In these days after Pentecost, we might find our thoughts turning towards the future of the Church. On Pentecost, we may think, it all started so well, with such enthusiasm--what's happened?
Well, if we're part of mainline Protestant religions we might. We might find ourselves despairing over how many people claim that they're spiritual but not religious. What does that mean? That they enjoy yoga classes? That they go to both a Hindu temple and an Episcopal church? That they pray to an unknown divinity? Are we talking to Buddhitarians? Some other amalgamation?
Of course, the meaning of that phrase, "spiritual but not religious," has as many meanings as there are humans. What's a poor Protestant to do?
Diana Butler Bass has spent at least a decade thinking about these issues and offering comfort to those of us still going to church. Her new book, Christianity After Religion: The End of Church and the Birth of a New Spiritual Awakening, may be more discomfiting than previous books have been, but in the end, I found it hopeful.
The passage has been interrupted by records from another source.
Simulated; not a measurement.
{"material": "amorphous Ti₀.₉Nd₀.₁O₁.₉₅ on InGaAs₂", "family": "amorphous insulators on silicon, germanium and other cubic channels", "design": {"channel": "InGaAs2", "host": "Ti", "guest": "Nd", "share": 0.1, "nitrogen": 0}, "what": "one cell of amorphous Ti₀.₉Nd₀.₁O₁.₉₅", "formula": "Nd4Ti31O68", "method": "Quenched from the melt with the learned potential PET-MAD, which also gave the vibrations, and relaxed with its cell in r²SCAN (our DFT code). The gap with vibrations is from one snapshot, so its difference from the gap at rest is noisy. A gap is at Γ. It passes over one filled level for every 20 anions, and up to as many empty ones that are spread over fewer than ten atoms. The optical permittivity is from r²SCAN in VASP.", "check_against_measurements": {"summary": "This method failed its check, against internal photoemission from one group on 12 channels and photoemission from seven groups on silicon. Between channels, a change in the insulator's conduction edge over the channel's valence edge was 0.68 eV off (root mean square), where 0.5 was allowed and predicting no change gives 0.70. A change of insulator was 0.69 eV off for electrons, against 0.64, and 0.87 for holes, against 0.92. Without silica, both were about twice as far off as predicting no change. Against internal photoemission, the conduction edges of insulators other than silica lay 0.5 eV too low on silicon, on average, and 0.5 eV too high on germanium. Barriers for holes were 0.7 eV too high on average, and Al₂O₃'s and HfO₂'s on silicon 0.9 to 2.3 eV too high. Nine of the alloy channels weren't compared, SiGe among them. The channel's gap, which the barrier for electrons subtracts, is unchecked, as are the density, the permittivity and the bonds.", "properties": {}}, "known_limit": "Where our DFT code holds a lanthanide's 4f shell in the core, it uses pslibrary's PAW files with an added f projector. That projector was set by agreement with VASP, so a repeat in VASP isn't wholly independent.", "caveats": ["The learned potential treated Nd as La. DFT has Nd with its 4f shell in the core, so the edges leave out any 4f levels.", "By our own rule, a cell is partly crystallised if its cations' strongest Bragg peak is over half a perfect crystal's. Glassy ones have 0.15 to 0.4 of it, and some lie between.", "The hybrid's gaps of these glasses can miss those of real films by about 2 eV either way. Silica's is 9.9 eV against a measured 8.9 (Afanas'ev and Stesmans, 2000)."], "quench_ps": 14.7, "partly_crystallised": false, "gap_ev": {"r2scan": 3.208, "hse06": 4.384, "dielectric_dependent_pbe0": 4.766, "dielectric_dependent_pbe0_with_vibrations": 4.324}, "cations": {"Nd": {"anions_around": 7.75, "median_bond_angstrom": 2.494}, "Ti": {"anions_around": 5.516, "median_bond_angstrom": 1.931}}, "largest_force_left_ev_angstrom": 0.045, "structure_from_learned_potential": {"lattice_angstrom": [[11.052, 0.0, 0.0], [0.0, 11.052, 0.0], [0.0, 0.0, 11.052]], "sites_fractional": [["O", 0.4732, 0.4016, 0.5524], ["Ti", 0.8314, 0.7077, 0.6816], ["Ti", 0.388, 0.6415, 0.8484], ["Ti", 0.1082, 0.9049, 0.0417], ["O", 0.9383, 0.5071, 0.0939], ["O", 0.7618, 0.9955, 0.6785], ["O", 0.7922, 0.9273, 0.4421], ["Ti", 0.6422, 0.0126, 0.1598], ["Ti", 0.6002, 0.7728, 0.0544], ["Ti", 0.2137, 0.4585, 0.9664], ["O", 0.5721, 0.183, 0.1049], ["O", 0.0145, 0.9468, 0.6791], ["Ti", 0.8619, 0.3759, 0.613], ["Ti", 0.5603, 0.2815, 0.471], ["O", 0.2542, 0.498, 0.4571], ["O", 0.8599, 0.0479, 0.9243], ["O", 0.3182, 0.1599, 0.1756], ["O", 0.8259, 0.588, 0.3568], ["Ti", 0.336, 0.3007, 0.7934], ["O", 0.4987, 0.3057, 0.7844], ["Ti", 0.9425, 0.115, 0.1262], ["Nd", 0.7488, 0.4678, 0.0231], ["O", 0.817, 0.3621, 0.2375], ["O", 0.2113, 0.2763, 0.3769], ["O", 0.999, 0.9619, 0.1514], ["O", 0.6211, 0.1106, 0.8393], ["O", 0.2662, 0.3205, 0.6385], ["Ti", 0.2355, 0.2052, 0.046], ["O", 0.9979, 0.3727, 0.5085], ["Ti", 0.699, 0.0392, 0.5274], ["O", 0.1863, 0.2973, 0.889], ["O", 0.8977, 0.551, 0.6281], ["Ti", 0.4386, 0.9979, 0.4088], ["O", 0.7464, 0.6954, 0.0408], ["O", 0.3895, 0.3755, 0.2109], ["O", 0.1863, 0.7919, 0.5904], ["O", 0.6062, 0.1774, 0.6007], ["Ti", 0.5827, 0.5324, 0.6058], ["O", 0.9477, 0.266, 0.0395], ["O", 0.6085, 0.556, 0.447], ["O", 0.6218, 0.5334, 0.1987], ["O", 0.6576, 0.8576, 0.2121], ["Ti", 0.821, 0.2078, 0.3521], ["O", 0.4335, 0.5973, 0.6736], ["O", 0.1164, 0.0991, 0.0259], ["O", 0.0107, 0.7743, 0.0122], ["Nd", 0.0368, 0.6005, 0.452], ["O", 0.4732, 0.7098, 0.1515], ["O", 0.137, 0.9374, 0.8725], ["Nd", 0.0132, 0.1495, 0.8105], ["O", 0.7593, 0.3427, 0.4627], ["O", 0.9777, 0.2005, 0.2634], ["Ti", 0.4553, 0.5247, 0.1452], ["O", 0.3008, 0.0051, 0.4933], ["O", 0.6916, 0.4213, 0.6729], ["O", 0.1745, 0.738, 0.3402], ["O", 0.0621, 0.9396, 0.4251], ["O", 0.0805, 0.4678, 0.2887], ["O", 0.6721, 0.1375, 0.3853], ["Ti", 0.1235, 0.8296, 0.7477], ["O", 0.8559, 0.5757, 0.8557], ["O", 0.6303, 0.9355, 0.0027], ["O", 0.827, 0.2337, 0.6985], ["O", 0.6978, 0.3064, 0.9065], ["O", 0.3209, 0.4643, 0.8175], ["Ti", 0.3085, 0.7463, 0.2322], ["Ti", 0.7164, 0.4685, 0.3292], ["Ti", 0.6678, 0.2472, 0.7455], ["Ti", 0.9844, 0.3772, 0.1664], ["O", 0.5634, 0.9379, 0.4983], ["O", 0.2734, 0.7414, 0.8171], ["Ti", 0.4645, 0.2158, 0.2389], ["Ti", 0.8796, 0.7205, 0.9357], ["O", 0.8779, 0.1225, 0.485], ["Ti", 0.0162, 0.5306, 0.7671], ["O", 0.9852, 0.3742, 0.7505], ["Ti", 0.5418, 0.2623, 0.9607], ["O", 0.1757, 0.3629, 0.1093], ["O", 0.0959, 0.5444, 0.9155], ["Ti", 0.7347, 0.9859, 0.848], ["O", 0.44, 0.1802, 0.4087], ["O", 0.241, 0.8387, 0.1152], ["Ti", 0.3034, 0.4916, 0.6109], ["O", 0.3751, 0.2006, 0.939], ["O", 0.319, 0.5754, 0.2425], ["O", 0.8988, 0.7738, 0.5512], ["O", 0.4989, 0.0322, 0.2478], ["O", 0.5212, 0.415, 0.0193], ["O", 0.5231, 0.7108, 0.9153], ["Ti", 0.2111, 0.8682, 0.4511], ["O", 0.7856, 0.0966, 0.1909], ["O", 0.6775, 0.6804, 0.6323], ["O", 0.0017, 0.7199, 0.7729], ["Ti", 0.9442, 0.9623, 0.5283], ["Ti", 0.1366, 0.2774, 0.5261], ["Nd", 0.6895, 0.7555, 0.4027], ["O", 0.1503, 0.545, 0.6579], ["O", 0.3734, 0.846, 0.3525], ["O", 0.092, 0.1547, 0.6083], ["O", 0.792, 0.814, 0.8269], ["O", 0.3372, 0.5675, 0.0092], ["O", 0.5796, 0.3348, 0.3158], ["Ti", 0.2383, 0.4185, 0.2984]]}, "structure_after_r2scan": {"lattice_angstrom": [[10.919, -0.075, -0.003], [-0.075, 11.22, -0.2], [-0.003, -0.2, 10.998]], "sites_fractional": [["O", 0.4666, 0.413, 0.5498], ["Ti", 0.8423, 0.7057, 0.6747], ["Ti", 0.3872, 0.641, 0.8494], ["Ti", 0.1102, 0.9007, 0.0458], ["O", 0.932, 0.5058, 0.0892], ["O", 0.7366, 0.0345, 0.7067], ["O", 0.826, 0.9322, 0.4924], ["Ti", 0.6418, 0.0108, 0.1906], ["Ti", 0.5965, 0.7722, 0.0621], ["Ti", 0.217, 0.4554, 0.9614], ["O", 0.5639, 0.1841, 0.1138], ["O", 0.0164, 0.9523, 0.6843], ["Ti", 0.8469, 0.3779, 0.6099], ["Ti", 0.5551, 0.292, 0.4772], ["O", 0.2497, 0.4966, 0.456], ["O", 0.8613, 0.0532, 0.9344], ["O", 0.3047, 0.1617, 0.1726], ["O", 0.8316, 0.5811, 0.3536], ["Ti", 0.3384, 0.2959, 0.7858], ["O", 0.4989, 0.2709, 0.7681], ["Ti", 0.9437, 0.1157, 0.109], ["Nd", 0.7429, 0.4657, 0.0127], ["O", 0.8086, 0.3606, 0.2249], ["O", 0.2045, 0.2792, 0.3736], ["O", 0.0043, 0.9736, 0.1534], ["O", 0.6026, 0.097, 0.8739], ["O", 0.2603, 0.3205, 0.633], ["Ti", 0.2293, 0.2078, 0.0398], ["O", 0.996, 0.3765, 0.5061], ["Ti", 0.7133, 0.0455, 0.5185], ["O", 0.1825, 0.2965, 0.8791], ["O", 0.9, 0.548, 0.6312], ["Ti", 0.4466, 0.9943, 0.4162], ["O", 0.7392, 0.6895, 0.0433], ["O", 0.39, 0.373, 0.212], ["O", 0.1903, 0.7877, 0.5938], ["O", 0.6162, 0.181, 0.5843], ["Ti", 0.5834, 0.5503, 0.5982], ["O", 0.9511, 0.2684, 0.0238], ["O", 0.6066, 0.5681, 0.4371], ["O", 0.6227, 0.5245, 0.1929], ["O", 0.665, 0.861, 0.2359], ["Ti", 0.8167, 0.2103, 0.3285], ["O", 0.4315, 0.6038, 0.6737], ["O", 0.1102, 0.1, 0.0096], ["O", 0.0021, 0.7767, 0.0199], ["Nd", 0.0402, 0.5904, 0.4569], ["O", 0.4754, 0.7051, 0.1584], ["O", 0.1514, 0.9214, 0.8822], ["Nd", 0.9982, 0.1791, 0.8182], ["O", 0.7533, 0.3434, 0.4539], ["O", 0.9744, 0.21, 0.2512], ["Ti", 0.4564, 0.5152, 0.1418], ["O", 0.3176, 0.9952, 0.5148], ["O", 0.6895, 0.4434, 0.6564], ["O", 0.1746, 0.7325, 0.3473], ["O", 0.0829, 0.9537, 0.426], ["O", 0.0764, 0.4662, 0.2835], ["O", 0.6774, 0.1043, 0.3586], ["Ti", 0.1237, 0.8302, 0.7488], ["O", 0.8535, 0.576, 0.8597], ["O", 0.639, 0.9313, 0.0235], ["O", 0.8222, 0.2437, 0.6977], ["O", 0.6937, 0.2972, 0.8959], ["O", 0.3339, 0.4575, 0.8131], ["Ti", 0.3071, 0.7403, 0.236], ["Ti", 0.7146, 0.4695, 0.3254], ["Ti", 0.6635, 0.1963, 0.7507], ["Ti", 0.9798, 0.3805, 0.1577], ["O", 0.5824, 0.9353, 0.4913], ["O", 0.2687, 0.7315, 0.8187], ["Ti", 0.4529, 0.2099, 0.244], ["Ti", 0.8708, 0.7219, 0.9384], ["O", 0.8715, 0.1418, 0.4706], ["Ti", 0.0168, 0.5316, 0.7693], ["O", 0.9853, 0.3781, 0.7505], ["Ti", 0.5421, 0.2472, 0.9647], ["O", 0.176, 0.3657, 0.1033], ["O", 0.1017, 0.5455, 0.9166], ["Ti", 0.7309, 0.9801, 0.87], ["O", 0.4409, 0.1769, 0.4153], ["O", 0.239, 0.8308, 0.1218], ["Ti", 0.305, 0.4911, 0.6112], ["O", 0.3705, 0.2058, 0.9373], ["O", 0.3158, 0.5707, 0.2408], ["O", 0.9065, 0.7441, 0.5371], ["O", 0.4814, 0.0279, 0.2468], ["O", 0.5203, 0.4096, 0.0133], ["O", 0.5205, 0.719, 0.9185], ["Ti", 0.2189, 0.8636, 0.4575], ["O", 0.7869, 0.1063, 0.1733], ["O", 0.6815, 0.6937, 0.626], ["O", 0.9995, 0.7211, 0.7748], ["Ti", 0.9818, 0.0133, 0.5356], ["Ti", 0.1304, 0.2829, 0.5192], ["Nd", 0.7206, 0.7566, 0.4142], ["O", 0.1521, 0.5448, 0.6613], ["O", 0.3739, 0.8453, 0.3553], ["O", 0.0721, 0.1558, 0.5974], ["O", 0.7915, 0.8199, 0.8294], ["O", 0.3407, 0.5648, 0.0076], ["O", 0.5774, 0.3258, 0.3194], ["Ti", 0.2367, 0.422, 0.294]]}, "run_times": ["r²SCAN and HSE06 on the channel's crystal in our DFT code (8 atoms): 279 s on 16 vCPUs (AMD EPYC).", "melt, quench and vibrations of the glass with PET-MAD, 6 runs (103 atoms): 1,060 to 2,554 s each on 4 vCPUs (AMD EPYC, Intel Xeon).", "r²SCAN relaxation of the glass in our DFT code, 6 runs (103 atoms): 298 to 1,208 s each on 16 vCPUs (AMD EPYC, Intel Xeon).", "levels of the glass in our DFT code, once with HSE06 and twice with dielectric-dependent PBE0, 6 runs (103 atoms): 319 to 712 s each on 16 vCPUs (AMD EPYC, Intel Xeon).", "melt and quench of the insulator on the channel with PET-MAD, 10 runs (230 atoms): 731 to 1,534 s each on 16 vCPUs (AMD EPYC, Intel Xeon).", "r²SCAN relaxation of the stack in our DFT code, 10 runs (230 atoms): 352 to 694 s each on 16 vCPUs (Intel Xeon)."]}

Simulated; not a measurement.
{"series": "Adsorption of the methylchlorosilanes on fluorinated monoclinic HfO₂(001), with 7.6 bridging F per nm²", "what_changes": "the number of Cl", "about": "These values are gathered from the members' own records, and the series may have further members that aren't given here. A pair of members is compared in the methods that have both. The methods disagree on it if two put it in opposite orders, each by more than any stated margin, and it's otherwise too close to tell if one is within that margin. Signs are counted likewise. A percentage is null where the mean size is within the margin. Agreement between methods doesn't show that they're right.", "quantities": [{"quantity": "adsorption energy, in eV", "methods_and_checks": ["Plane-wave PAW DFT, with one adsorbate in a periodic slab's cell. A learned potential proposed the poses, r²SCAN+rVV10 relaxed the best, and the other functionals took its lowest structure, which they relaxed again on metals and left as it was elsewhere, so another form may be lower in them. Each value is for the lowest structure found in which the adsorbate stays whole, counted from the clean slab and the free adsorbate, and is negative for binding. A member that reacted in every start has no such value, and is missing. Reactions weren't searched for and no barrier was calculated, so a member with no remark on a lower product may be only metastable too. Members can also differ in their cell, as each one's coverage shows, and unlike surfaces in their slab's thickness and in how fully they're ended."], "members": [{"member": "SiMe4", "note": "0.9 per nm²; C bonded to the surface's Hf at 2.81 Å; counted from a metastable form of the clean slab; its class is unchecked against measurements", "r²SCAN+rVV10": -0.62, "rev-vdW-DF2": -0.47, "RPBE-D3": -0.52, "HSE06-D3": -0.71, "ωB97M-V": -0.66}, {"member": "SiMe3Cl", "note": "0.9 per nm²; Cl bonded to the surface's Hf at 2.81 Å; counted from a metastable form of the clean slab; the search also met a lower product of a reaction, at -1.47 eV in r²SCAN+rVV10; its class is unchecked against measurements", "r²SCAN+rVV10": -0.83, "rev-vdW-DF2": -0.68, "RPBE-D3": -0.64, "HSE06-D3": -0.91, "ωB97M-V": -0.88}, {"member": "SiCl4", "note": "0.9 per nm²; Cl bonded to the surface's Hf at 3.00 Å; counted from a metastable form of the clean slab; the search also met a lower product of a reaction, at -1.68 eV in r²SCAN+rVV10; its class is unchecked against measurements", "r²SCAN+rVV10": -0.57, "rev-vdW-DF2": -0.43, "RPBE-D3": -0.4, "HSE06-D3": -0.69, "ωB97M-V": -0.61}], "agreement": {"margin": 0.05, "all methods": {"on_each_member's_sign": {"agree": 3, "disagree": 0}, "on_each_pair's_order": {"agree": 2, "disagree": 0, "too_close_to_tell": 1}}, "rev-vdW-DF2 against r²SCAN+rVV10": {"on_each_member's_sign": {"agree": 3, "disagree": 0}, "on_each_pair's_order": {"agree": 2, "disagree": 0, "too_close_to_tell": 1}, "mean_difference": 0.147, "mean_absolute_difference_as_percent_of_the_mean_size": 21.8, "mean_absolute_difference_in_changes_between_members_as_percent_of_their_mean_size": 3.8}, "RPBE-D3 against r²SCAN+rVV10": {"on_each_member's_sign": {"agree": 3, "disagree": 0}, "on_each_pair's_order": {"agree": 2, "disagree": 0, "too_close_to_tell": 1}, "mean_difference": 0.153, "mean_absolute_difference_as_percent_of_the_mean_size": 22.8, "mean_absolute_difference_in_changes_between_members_as_percent_of_their_mean_size": 34.6}, "HSE06-D3 against r²SCAN+rVV10": {"on_each_member's_sign": {"agree": 3, "disagree": 0}, "on_each_pair's_order": {"agree": 2, "disagree": 0, "too_close_to_tell": 1}, "mean_difference": -0.0967, "mean_absolute_difference_as_percent_of_the_mean_size": 14.4, "mean_absolute_difference_in_changes_between_members_as_percent_of_their_mean_size": 15.4}, "ωB97M-V against r²SCAN+rVV10": {"on_each_member's_sign": {"agree": 3, "disagree": 0}, "on_each_pair's_order": {"agree": 2, "disagree": 0, "too_close_to_tell": 1}, "mean_difference": -0.0433, "mean_absolute_difference_as_percent_of_the_mean_size": 6.4, "mean_absolute_difference_in_changes_between_members_as_percent_of_their_mean_size": 3.8}}}]}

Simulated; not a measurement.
{"material": "monolayer WS₂ on NiSi₂(110)", "family": "contacts to monolayer semiconductors", "design": {"channel": "WS2", "contact": "NiSi2", "face": "(110)"}, "system": "monolayer WS₂ on NiSi₂(110)", "channel": "WS₂", "contact": "NiSi₂", "contact_structure": "fluorite", "contact_face": "(110)", "method": "One unstrained sheet on a slab of the contact, relaxed in r²SCAN+rVV10 by our DFT code, with 0.1 eV of Gaussian smearing, from a structure that the learned potential PET-MAD had chosen and relaxed. The free sheet's HSE06 band edges, with spin–orbit shifts from r²SCAN in VASP, are placed by the electrostatic potential at the sheet's innermost atoms. The values are the cells' weighted mean.", "check_against_measurements": {"summary": "Against published spectra of 18 monolayers on clean conductors (such as those of Bruix et al.), hole barriers were 0.20 eV off (root mean square, and 0.64 at worst), and the change from one channel to another 0.13 eV off, while three monolayer transistors' electron barriers (Xing et al. and Liu et al.) were 0.16 to 0.63 eV under the calculated ones. The change from one contact to another is much less sure: in those spectra it was 0.23 eV off, no better than predicting no change (0.20), and in devices, mostly of thicker flakes that were calculated as one sheet, it was 0.34 eV off against 0.42, a gain that rests on one laboratory's series, with only 5 of 14 large calculated changes measured at half their size or more. One more measured contact gave no result, as its relaxation didn't settle. A later comparison, with one spectrum each of MoSSe, WSSe, PtTe₂, phosphorene, arsenene and PbI₂ (such as that of Sakano et al.), was worse: their hole barriers were 0.38 eV off (0.73 for phosphorene), and a change of channel 0.41 eV, against 0.73 for predicting none. Beyond those, only the dichalcogenides of Mo and W, PtSe₂, InSe and GaSe were compared. The other properties, the metallic compounds and most of the other contacts weren't.", "properties": {"electron barrier": {"bar": "missed, with an error of 0.23 eV in a change of contact in spectra, against 0.20 for predicting no change, though it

Bass does a great job in outlining spiritual awakenings throughout past cycles as she seeks to establish that we're in the middle of another Great Awakening. She points out that some of the backlash we're experiencing is completely normal: "Awakenings can be slowed by fear, but if enough people experience, understand, and practice a new way of the spirit, they cannot be stopped" (page 236). On my good days, I cheer. On my bad days, I worry that we don't have enough people experiencing, understanding, and practicing a new way of the spirit.
She devotes the middle part of the book to talking about believing, behaving, and belonging. She says that the Great Awakening that we're experiencing now is about "reclaiming a faith where belief is not quite the same thing as an answer, where behavior is not following a list of dos and don'ts, and where belonging to Christian community is less like joining an exclusive club and more of a relationship with God and others" (page 99). And then she goes on to talk about what she sees going on around her and around the world.
She says, "Accordingly, Christianity is moving from being a religion about God to being an experience of God" (page 110). She notes that this new Awakening will be less Creed-based and more behavior based. Like many modern theologians, she posits that we come to our beliefs by behaving our way towards where/who we want to be.
She talks about some of the issues bedeviling the modern Church, quoting one of her Facebook correspondents: "Why is it that the choice among churches always seems to be the choice between intelligence on ice and ignorance on fire?" (page 121). She points out that believers and atheists alike are often asking the wrong questions: "'Do you trust in the resurrection?' is a much harder question than 'Do you believe that Jesus was historically and scientifically raised from the dead?'"
She also talks about some of the practices that people are exploring and concludes: "Practices are not merely spiritual activities we do to entertain ourselves. Practices enliven and awaken us to the work of God in the world" (page 160).
This book may frustrate those who came to it looking for ways to appeal to the unchurched. This book may frustrate those who are used to spiritual books that give a specific program (often in a number of steps) for us all to follow.
Near the end, she offers this nugget: "There is no specific technique that can be employed, no set program to follow to start a great awakening. If you want it to happen, you just have to do it. You have to perform its wisdom, live into its hope, and 'act as if' the awakening is fully realized. And you have to do it with others in actions of mutual creation" (page 263). Again and again, she reminds us that we are not alone and encourages us to get out in the world to find like-minded people.
Now those readers who are longing for a time when everyone went to church, those readers may not find this book as inspiring as I did. But for those of us who want reassurance that a Great Awakening may be underway and that it may lead us to a better place than we thought possible--this is a book to keep close beside you.